I do admit to gaining some satisfaction from psychics predicting events and then being made to look foolish when they don't happen. The fact that most of these psychics and mediums charge people for their services when they are so woeful at predicting world events or keep them so vague that anything could be shoehorned in makes it even worse so this year i have decided to dismiss the crystal ball gazers for the 2011 predictions because, to be frank, i have yet to find one that hasn't been a pile of pants.
Instead to find out what is going to happen in 2011, i have asked Bet365 because you never see a skint bookkeeper and these guys get more right than they do wrong.
So in 2001, the winners and losers will be as follows:
New Zealand to win the rugby World Cup (97/100), Barcelona to win the Champions league (21/20) and Manchester City to bring home the Europa League Cup (41/10). Manchester Utd will top the Premier League (101/100) while Wolverhampton Wanderers will finish at the bottom (11/21).
Ralph Nadal will win both the US Tennis Open (2/1) and Wimbledon (15/8) and Sebastian Vettel will take the Formula 1 Championship (5/2) while Americans should pile their life savings on The New England Patriots to win the Superbowl (23/10).
The winner of the Irish election will be Michael Higgins (7/2), the Bulgarian election Boyko Borisov (1/100) and the Danes will elect Villy Sovndahl into power (15/1). At 3/1, they also expect the UK Government to fold and us Brits to be trudging around to the election booths next year.
The Queen will wear a blue hat to Williams wedding (7/2), the Icelandic volcano Grimsvotn will erupt (5/6), Beyonce will announce she is pregnant (9/2) and 2011 sexist woman will be Russell Brand's better half, Katy Perry (2/1).
The best picture Oscar will go to The Kings Speech (7/4) while Colin Firth (1/3) and
Annette Bening (11/4) will walk away with the best actor and actress awards.
It is very short odds that Pete Doherty will once again end up in front of a judge on drug charges (3/1) and Girls Aloud will announce the end of the band (3/1).

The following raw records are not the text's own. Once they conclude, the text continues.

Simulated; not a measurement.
{"material": "amorphous AlTaO₄ on 4H-SiC", "family": "amorphous insulators on GaN and silicon carbide", "design": {"channel": "4H-SiC", "host": "Al", "guest": "Ta", "share": 0.5, "nitrogen": 0}, "what": "one periodic stack of amorphous AlTaO₄ and 4H-SiC(0001), with two interfaces", "formula": "Al17Ta17C120H24O80Si120", "method": "Quenched from the melt with the learned potential PET-MAD, and partly relaxed in r²SCAN with the channel's inner planes held. The barriers use this stack's line-up, HSE06 edges for the channel, and dielectric-dependent PBE0 edges for the vibrating glass. The channel is two mirrored halves, whose backs are capped with hydrogen and face each other across a gap.", "check_against_measurements": {"summary": "Barriers for holes were compared with 18 photoemission values from three groups, mostly of simple oxides on GaN. A change of insulator within one group's values was 0.63 eV off, against 1.03 eV for predicting no change, but among the metal oxides alone it was hardly better than predicting no change. Barriers for electrons failed the same check (1.6 eV off, no better than no change), and oxynitrides, the interface's own dipole and the other properties are unchecked.", "properties": {"barrier for holes": {"bar": "missed, with an error in a change of 0.63 eV, where 0.5 was allowed and predicting no change gives 1.03", "least_change_taken_as_resolved": "0.65 eV"}}, "failed": {"barrier for electrons": "an error in a change of 1.63 eV, against a bar of 0.50 and 1.60 for predicting no change"}}, "known_limit": "Against 12 measured cases on GaN and SiC, ten of this method's conduction edges were within about 0.8 eV, as often high as low. MgO's was about 3 eV too low, and that of an oxide of Al and Ti 1.5 eV too high. So a change in the barrier for electrons between insulators was no better than predicting none.", "caveats": ["By our own rule, a cell is partly crystallised if its cations' strongest Bragg peak is over half a perfect crystal's. Glassy ones have 0.15 to 0.4 of it, and some lie between.", "The hybrid's gaps of these glasses can miss those of real films by about 2 eV either way. Silica's is 9.9 eV against a measured 8.9 (Afanas'ev and Stesmans, 2000), and MgO's barriers on GaN are 2.3 eV for holes and 0.1 for electrons, against a measured 1.2 and 2.8 (Supardan and colleagues, 2019)."], "against_photoemission": "This very pair wasn't compared. In the check's Al₂O₃ on 4H-SiC, the insulator's conduction edge over the channel's valence edge is 0.82 eV below one group's measured value, and the barrier for holes is 0.71 eV above one group's measured value. In the check's Al₂Hf₂O₇ on 4H-SiC, the insulator's conduction edge over the channel's valence edge is 0.24 eV below one group's measured value, and the barrier for holes is 1.01 eV above one group's measured value. This design may miss by another amount.", "quench_ps": 13.8, "partly_crystallised": false, "strongest_bragg_peak_of_the_cations": 0.293, "barriers_ev": {"electrons": 0.283, "holes": 2.942}, "r2scan_gap_at_one_k_point_ev": 2.004, "largest_force_left_ev_angstrom": 0.108, "structure_from_learned_potential": {"lattice_angstrom": [[9.228, 5.328, 0.0], [-9.228, 5.328, 0.0], [0.0, 0.0, 45.181]], "sites_fractional": [["Si", 0.0023, 0.5027, 0.6065], ["Si", 0.1668, 0.8364, 0.6056], ["Si", 0.9988, 0.0039, 0.6073], ["Si", 0.1674, 0.3402, 0.6064], ["Si", 0.3347, 0.6713, 0.6035], ["Si", 0.3332, 0.1697, 0.6045], ["Si", 0.5013, 0.4984, 0.6061], ["Si", 0.6613, 0.8301, 0.6083], ["Si", 0.493, 0.9977, 0.6093], ["Si", 0.6653, 0.333, 0.6081], ["Si", 0.8313, 0.6697, 0.608], ["Si", 0.8341, 0.1763, 0.6074], ["C", 0.1651, 0.6692, 0.5918], ["C", 0.3324, 0.0021, 0.592], ["C", 0.1659, 0.1709, 0.5927], ["C", 0.3365, 0.5025, 0.5923], ["C", 0.5013, 0.838, 0.5927], ["C", 0.5013, 0.3337, 0.5925], ["C", 0.6652, 0.6667, 0.5924], ["C", 0.8305, 0.0027, 0.5951], ["C", 0.6619, 0.1658, 0.5941], ["C", 0.8326, 0.5007, 0.5944], ["C", 0.9984, 0.8354, 0.5932], ["C", 0.0013, 0.3374, 0.5918], ["Si", 0.1658, 0.667, 0.5504], ["Si", 0.3335, 0.0002, 0.5507], ["Si", 0.1661, 0.1672, 0.5509], ["Si", 0.3343, 0.5003, 0.5506], ["Si", 0.501, 0.835, 0.551], ["Si", 0.5008, 0.3334, 0.5506], ["Si", 0.6663, 0.6668, 0.551], ["Si", 0.8325, 0.0003, 0.5519], ["Si", 0.6653, 0.1661, 0.5517], ["Si", 0.833, 0.4999, 0.5516], ["Si", 0.9993, 0.8335, 0.5512], ["Si", 0.0001, 0.3339, 0.5507], ["C", 0.1667, 0.5, 0.537], ["C", 0.3333, 0.8333, 0.537], ["C", 0.1667, 1.0, 0.537], ["C", 0.3333, 0.3333, 0.537], ["C", 0.5, 0.6667, 0.537], ["C", 0.5, 0.1667, 0.537], ["C", 0.6667, 0.5, 0.537], ["C", 0.8333, 0.8333, 0.537], ["C", 0.6667, 1.0, 0.537], ["C", 0.8333, 0.3333, 0.537], ["C", 0.0, 0.6667, 0.537], ["C", 0.0, 0.1667, 0.537], ["Si", 0.1667, 0.5, 0.4951], ["Si", 0.3333, 0.8333, 0.4951], ["Si", 0.1667, 1.0, 0.4951], ["Si", 0.3333, 0.3333, 0.4951], ["Si", 0.5, 0.6667, 0.4951], ["Si", 0.5, 0.1667, 0.4951], ["Si", 0.6667, 0.5, 0.4951], ["Si", 0.8333, 0.8333, 0.4951], ["Si", 0.6667, 1.0, 0.4951], ["Si", 0.8333, 0.3333, 0.4951], ["Si", 0.0, 0.6667, 0.4951], ["Si", 0.0, 0.1667, 0.4951], ["C", 0.1667, 0.6667, 0.4811], ["C", 0.3333, 0.0, 0.4811], ["C", 0.1667, 0.1667, 0.4811], ["C", 0.3333, 0.5, 0.4811], ["C", 0.5, 0.8333, 0.4811], ["C", 0.5, 0.3333, 0.4811], ["C", 0.6667, 0.6667, 0.4811], ["C", 0.8333, 0.0, 0.4811], ["C", 0.6667, 0.1667, 0.4811], ["C", 0.8333, 0.5, 0.4811], ["C", 0.0, 0.8333, 0.4811], ["C", 0.0, 0.3333, 0.4811], ["Si", 0.1667, 0.6667, 0.4393], ["Si", 0.3333, 0.0, 0.4393], ["Si", 0.1667, 0.1667, 0.4393], ["Si", 0.3333, 0.5, 0.4393], ["Si", 0.5, 0.8333, 0.4393], ["Si", 0.5, 0.3333, 0.4393], ["Si", 0.6667, 0.6667, 0.4393], ["Si", 0.8333, 0.0, 0.4393], ["Si", 0.6667, 0.1667, 0.4393], ["Si", 0.8333, 0.5, 0.4393], ["Si", 0.0, 0.8333, 0.4393], ["Si", 0.0, 0.3333, 0.4393], ["C", 1.0, 0.5, 0.4255], ["C", 0.1667, 0.8333, 0.4255], ["C", 0.0, 0.0, 0.4255], ["C", 0.1667, 0.3333, 0.4255], ["C", 0.3333, 0.6667, 0.4255], ["C", 0.3333, 0.1667, 0.4255], ["C", 0.5, 0.5, 0.4255], ["C", 0.6667, 0.8333, 0.4255], ["C", 0.5, 1.0, 0.4255], ["C", 0.6667, 0.3333, 0.4255], ["C", 0.8333, 0.6667, 0.4255], ["C", 0.8333, 0.1667, 0.4255], ["Si", 1.0, 0.5, 0.3836], ["Si", 0.1667, 0.8333, 0.3836], ["Si", 0.0, 0.0, 0.3836], ["Si", 0.1667, 0.3333, 0.3836], ["Si", 0.3333, 0.6667, 0.3836], ["Si", 0.3333, 0.1667, 0.3836], ["Si", 0.5, 0.5, 0.3836], ["Si", 0.6667, 0.8333, 0.3836], ["Si", 0.5, 1.0, 0.3836], ["Si", 0.6667, 0.3333, 0.3836], ["Si", 0.8333, 0.6667, 0.3836], ["Si", 0.8333, 0.1667, 0.3836], ["C", 0.1667, 0.6667, 0.3697], ["C", 0.3333, 0.0, 0.3697], ["C", 0.1667, 0.1667, 0.3697], ["C", 0.3333, 0.5, 0.3697], ["C", 0.5, 0.8333, 0.3697], ["C", 0.5, 0.3333, 0.3697], ["C", 0.6667, 0.6667, 0.3697], ["C", 0.8333, 0.0, 0.3697], ["C", 0.6667, 0.1667, 0.3697], ["C", 0.8333, 0.5, 0.3697], ["C", 0.0, 0.8333, 0.3697], ["C", 0.0, 0.3333, 0.3697], ["H", 0.1667, 0.6667, 0.346], ["H", 0.3333, 0.0, 0.346], ["H", 0.1667, 0.1667, 0.346], ["H", 0.3333, 0.5, 0.346], ["H", 0.5, 0.8333, 0.346], ["H", 0.5, 0.3333, 0.346], ["H", 0.6667, 0.6667, 0.346], ["H", 0.8333, 0.0, 0.346], ["H", 0.6667, 0.1667, 0.346], ["H", 0.8333, 0.5, 0.346], ["H", 0.0, 0.8333, 0.346], ["H", 0.0, 0.3333, 0.346], ["Si", 0.9985, 0.5001, 0.001], ["Si", 0.1645, 0.8358, 0.9991], ["Si", 0.9979, 0.0032, 0.9998], ["Si", 0.1671, 0.335, 0.9999], ["Si", 0.3335, 0.6671, 0.9988], ["Si", 0.3319, 0.1658, 0.9995], ["Si", 0.499, 0.5016, 0.9986], ["Si", 0.6648, 0.8331, 0.9988], ["Si", 0.4947, 0.9983, 0.9993], ["Si", 0.6663, 0.3354, 0.0004], ["Si", 0.8322, 0.6674, 0.0005], ["Si", 0.8326, 0.1681, 0.9991], ["C", 0.1662, 0.669, 0.0128], ["C", 0.3305, 0.9994, 0.0142], ["C", 0.1657, 0.1663, 0.0137], ["C", 0.3327, 0.5006, 0.0139], ["C", 0.4993, 0.8348, 0.0136], ["C", 0.4983, 0.3338, 0.013], ["C", 0.6667, 0.6673, 0.0138], ["C", 0.8315, 0.0006, 0.0134], ["C", 0.6642, 0.1663, 0.0127], ["C", 0.8324, 0.5017, 0.0147], ["C", 0.9983, 0.8357, 0.0132], ["C", 0.999, 0.3342, 0.0142], ["Si", 0.1672, 0.6674, 0.0551], ["Si", 0.3328, 0.9996, 0.0556], ["Si", 0.1665, 0.1665, 0.0555], ["Si", 0.3334, 0.5002, 0.0553], ["Si", 0.5, 0.8336, 0.0552], ["Si", 0.4994, 0.3335, 0.0552], ["Si", 0.6664, 0.6667, 0.0554], ["Si", 0.8329, 0.9999, 0.0553], ["Si", 0.6662, 0.1663, 0.0552], ["Si", 0.833, 0.5003, 0.056], ["Si", 0.9998, 0.834, 0.0555], ["Si", 0.9999, 0.3335, 0.0556], ["C", 0.1667, 0.5, 0.0695], ["C", 0.3333, 0.8333, 0.0695], ["C", 0.1667, 1.0, 0.0695], ["C", 0.3333, 0.3333, 0.0695], ["C", 0.5, 0.6667, 0.0695], ["C", 0.5, 0.1667, 0.0695], ["C", 0.6667, 0.5, 0.0695], ["C", 0.8333, 0.8333, 0.0695], ["C", 0.6667, 1.0, 0.0695], ["C", 0.8333, 0.3333, 0.0695], ["C", 0.0, 0.6667, 0.0695], ["C", 0.0, 0.1667, 0.0695], ["Si", 0.1667, 0.5, 0.1115], ["Si", 0.3333, 0.8333, 0.1115], ["Si", 0.1667, 1.0, 0.1115], ["Si", 0.3333, 0.3333, 0.1115], ["Si", 0.5, 0.6667, 0.1115], ["Si", 0.5, 0.1667, 0.1115], ["Si", 0.6667, 0.5, 0.1115], ["Si", 0.8333, 0.8333, 0.1115], ["Si", 0.6667, 1.0, 0.1115], ["Si", 0.8333, 0.3333, 0.1115], ["Si", 0.0, 0.6667, 0.1115], ["Si", 0.0, 0.1667, 0.1115], ["C", 0.1667, 0.6667, 0.1254], ["C", 0.3333, 0.0, 0.1254], ["C", 0.1667, 0.1667, 0.1254], ["C", 0.3333, 0.5, 0.1254], ["C", 0.5, 0.8333, 0.1254], ["C", 0.5, 0.3333, 0.1254], ["C", 0.6667, 0.6667, 0.1254], ["C", 0.8333, 0.0, 0.1254], ["C", 0.6667, 0.1667, 0.1254], ["C", 0.8333, 0.5, 0.1254], ["C", 0.0, 0.8333, 0.1254], ["C", 0.0, 0.3333, 0.1254], ["Si", 0.1667, 0.6667, 0.1672], ["Si", 0.3333, 0.0, 0.1672], ["Si", 0.1667, 0.1667, 0.1672], ["Si", 0.3333, 0.5, 0.1672], ["Si", 0.5, 0.8333, 0.1672], ["Si", 0.5, 0.3333, 0.1672], ["Si", 0.6667, 0.6667, 0.1672], ["Si", 0.8333, 0.0, 0.1672], ["Si", 0.6667, 0.1667, 0.1672], ["Si", 0.8333, 0.5, 0.1672], ["Si", 0.0, 0.8333, 0.1672], ["Si", 0.0, 0.3333, 0.1672], ["C", 1.0, 0.5, 0.181], 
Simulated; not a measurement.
{"title": "Selective deposition: binding and first reactions of Ru(dmbd)(CO)₃ [tricarbonyl(2,3-dimethylbutadiene)ruthenium] on bare Pt(111)", "notation": "A star marks what is bound to the surface. dmbd is 2,3-dimethylbutadiene and CO is carbonyl.", "series": [{"series": "Selective deposition: Ru(dmbd)(CO)₃ [tricarbonyl(2,3-dimethylbutadiene)ruthenium] on each surface", "what_changes": "the surface"}, {"series": "Selective deposition: each precursor on bare Pt(111)", "what_changes": "the precursor"}], "method": {"slab": "The slab was cut from the bulk crystal, with 4 atomic layers. The lowest 2 are held at the bulk's places. For this record DFT relaxed all but the 32 held atoms of the slab's 64 (Pt₆₄), in a periodic cell of 11.10 by 11.10 Å at 120° (1.07 nm²) that is 27.5 Å high.", "dft": "Plane-wave PAW DFT, with a cutoff of 570 eV (around which the plane waves fade out), a 3×3 mesh of k-points centred on Γ, Gaussian smearing of 0.2 eV and a dipole correction. Each gas is one molecule in a box, at the same cutoff. Structures were converged on r²SCAN+rVV10's own forces, to 0.03 eV/Å unless a doubt says otherwise, by our optimiser, in which a learned potential only chooses the next point. Each energy is then a single point with a search for lower electronic states, magnetic ones included. The values in optB88-vdW, rev-vdW-DF2 and RPBE are such single points on r²SCAN+rVV10's structures, and not those methods' own minima or saddles. RPBE has no dispersion term, so can put a state that dispersion binds, as it does a large adsorbed molecule, far too high.", "search_for_poses": "Poses of the whole molecule were proposed by the learned potential PET-MAD-S 1.6.0 and another learned potential, from 240 starts and by brief heating. DFT relaxed 6 of the lowest. The bound state is the lowest that stayed whole, of those and of the reactions' own starts, and a lower one may exist.", "search_for_reactions": "The sorts of reaction were chosen by rule, from the molecule's groups and the face's sites. Each was searched with the potential PET-MAD (PET-MAD-S 1.6, learned from r²SCAN without spin), with D3(BJ) added, from many docked starts at a few sites of each kind and from the lowest poses, by climbing from half-made bonds and by driving them. DFT followed the likeliest paths of the likeliest sorts, going by their tops and by how firmly their products are held. A product is its own path's, and a lower one may lie at another site. A saddle has a negative curvature in DFT, and was followed down on both sides. No barrier was searched 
50.014", "Si 3.162 7.473 47.297", "Si -1.836 2.079 49.042", "Si 0.053 2.204 51.802", "Ni -6.087 6.809 53.259", "Ni 0.458 1.419 53.937", "Si 3.197 7.489 52.725", "Si -1.807 2.100 54.471", "Ni -3.398 5.192 45.118", "Ni -4.533 7.524 45.785", "Si -1.145 4.470 44.574", "Si -2.278 6.819 46.328", "Ni -0.729 3.709 47.822", "Ni -3.368 5.194 50.559", "Ni -4.518 7.496 51.215", "Ni -1.869 6.021 48.504", "Si -1.103 4.502 50.015", "Si -2.993 4.396 47.292", "Si -4.135 6.710 49.040", "Si -2.257 6.825 51.802", "Ni -0.697 3.729 53.259", "Ni -1.852 6.039 53.937", "Si -2.962 4.410 52.725", "Si -4.117 6.719 54.471"]}, "notes_on_the_results": {"warnings": ["In r²SCAN the segregation energy from NiSi changes by +0.17 eV at the lower density, so the main value isn't a lone dopant's."]}, "run_times": ["r²SCAN relaxation in our DFT code, 16 runs (271 to 272 atoms): 343 to 996 s each on 16 vCPUs (AMD EPYC).", "search of the dopant's sites with the learned potential PET-MAD (271 atoms): 1,418 s on 16 vCPUs (Intel Xeon).", "r²SCAN single point in our DFT code, 8 runs (2 to 271 atoms): 3 to 324 s each on 16 vCPUs (AMD EPYC).", "r²SCAN single point in our DFT code, 12 runs (271 to 542 atoms): 379 to 839 s each on 32 vCPUs (AMD EPYC).", "HSE06 single point in our DFT code, 3 runs (271 atoms): 555 to 1,128 s each on 60 vCPUs (Intel Xeon).", "HSE06 single point in our DFT code, 3 runs (271 atoms): 446 to 518 s each on 32 vCPUs (AMD EPYC).", "r²SCAN relaxation in our DFT code, 3 runs (542 atoms): 596 to 1,084 s each on 60 vCPUs (AMD EPYC, Intel Xeon).", "r²SCAN band edges of a bulk crystal in our DFT code, 2 runs (2 atoms): 5 s each on 16 vCPUs (AMD EPYC).", "HSE06 band edges of a bulk crystal in our DFT code (2 atoms): 7 s on 16 vCPUs (AMD EPYC)."]}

PBEsol, LDA and HSE06 are each relaxed again in that functional, on its own lattice. Gaps are between the last filled and the first empty level on four k-points that include Γ, after a search for lower electronic states. Optical permittivities and Born charges are by perturbation theory, on k-points that our DFT code refines. The ions' harmonic response, the stiffness and the Berry phases are by finite differences on the k-point (¼, ¼, ¼), and in HSE06 on those four points.", "definitions": "Permittivities are relative and at fixed strain, stiffnesses are at fixed field, and piezoelectric constants are the proper ones. All are those of one domain, with no part from moving walls, hopping defects or a change of phase. Axes 1, 2 and 3 are x, y and z, which lie along or near each cell's a, b and c. In the polar phase a is the long axis, and c points along the polarisation as counted from the fluorite structure. The tetragonal phase has a cell like the fluorite's, and its fourfold axis is that of its largest shift, which is usually a. d33f is along c, with the plane across it clamped. A mean is a third of the trace. The effective polar frequency is that at which one vibration with all the Born charges' strength would give the ions' part of the permittivity. The shifts are means along axis 3, for a field or a strain along it, and linearity is tested only there. Coordinations are Hoppe's effective ones.", "known_errors": ["Mean errors of r²SCAN+rVV10 against measurements at room temperature, with marks that were set beforehand: monoclinic and polar fluorites' static permittivity, 17% on 4 values (mark 25%); bulk yttria-stabilised zirconia's static permittivity, 21% on 4 values (mark 20%) and 44% on 1 change with doping, which misses; doped tetragonal and cubic films' static permittivity, 41% on 6 values (mark 25%), which misses; yttria-stabilised zirconia's optical permittivity, 9% on 1 value (mark 10%).", "For HfO2 and its alloys alone, the sizes were off by these amounts: static permittivity −31 to +145% (8 values).", "For ZrO2 and its alloys alone, the sizes were off by these amounts: static permittivity −11 to +27% (6 values); optical permittivity +9% (1 value).", "Laboratories differ by up to about half on these permittivities. Stiffnesses, piezoelectric constants, strained films and uncompensated vacancies weren't checked against measurements.", "Against denser k-meshes, in one or two doped cells, the semilocal permittivities, stiffnesses and e33 moved by 0.2% at most, and the shears' e by under 2%, but the one k-point splits tetragonal HfO2's two equal principal values by up to 6%.", "In 16 polar cells VASP, along our DFT code's patterns of shifts, differed on average by 2.9% in the ions' part of ε33, 3.7% in e33 and 0.6% in C33.", "In 3 doped hafnias, the standard deviation between two or three quasi-random arrangements was 0 to 2% in the monoclinic phase's mean static permittivity, 1 to 5% in the polar one's, 18 to 39% in the tetragonal one's and 7 to 43% in e33.", "In 5 doped zirconias, the standard deviation between two or three quasi-random arrangements was 0 to 1% in the monoclinic phase's mean static permittivity, 1 to 10% in the polar one's, 2 to 7% in the tetragonal one's and 3 to 32% in e33.", "In 49 random cases, two searches for the structures ended over 2 meV per formula unit apart in 21 of 218 phases, so a lower form may remain."], "doubts": ["Some of these results are doubtful; see the notes after them."], "phases": {"polar orthorhombic (Pca2₁)": {"mean_static_permittivity": {"r²SCAN+rVV10":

Take the £1.50 that it would cost you to phone a psychic who will pretend to tune in to great Aunt Gladys and take it to the bookies instead. If my maths is correct and all of the above come in, you stand enough to buy Belgium.
1 comment:
The All Blacks are famous for being easily the best team in the world... until they get to the World Cup, where they choke. They won't be seeing a penny of mine!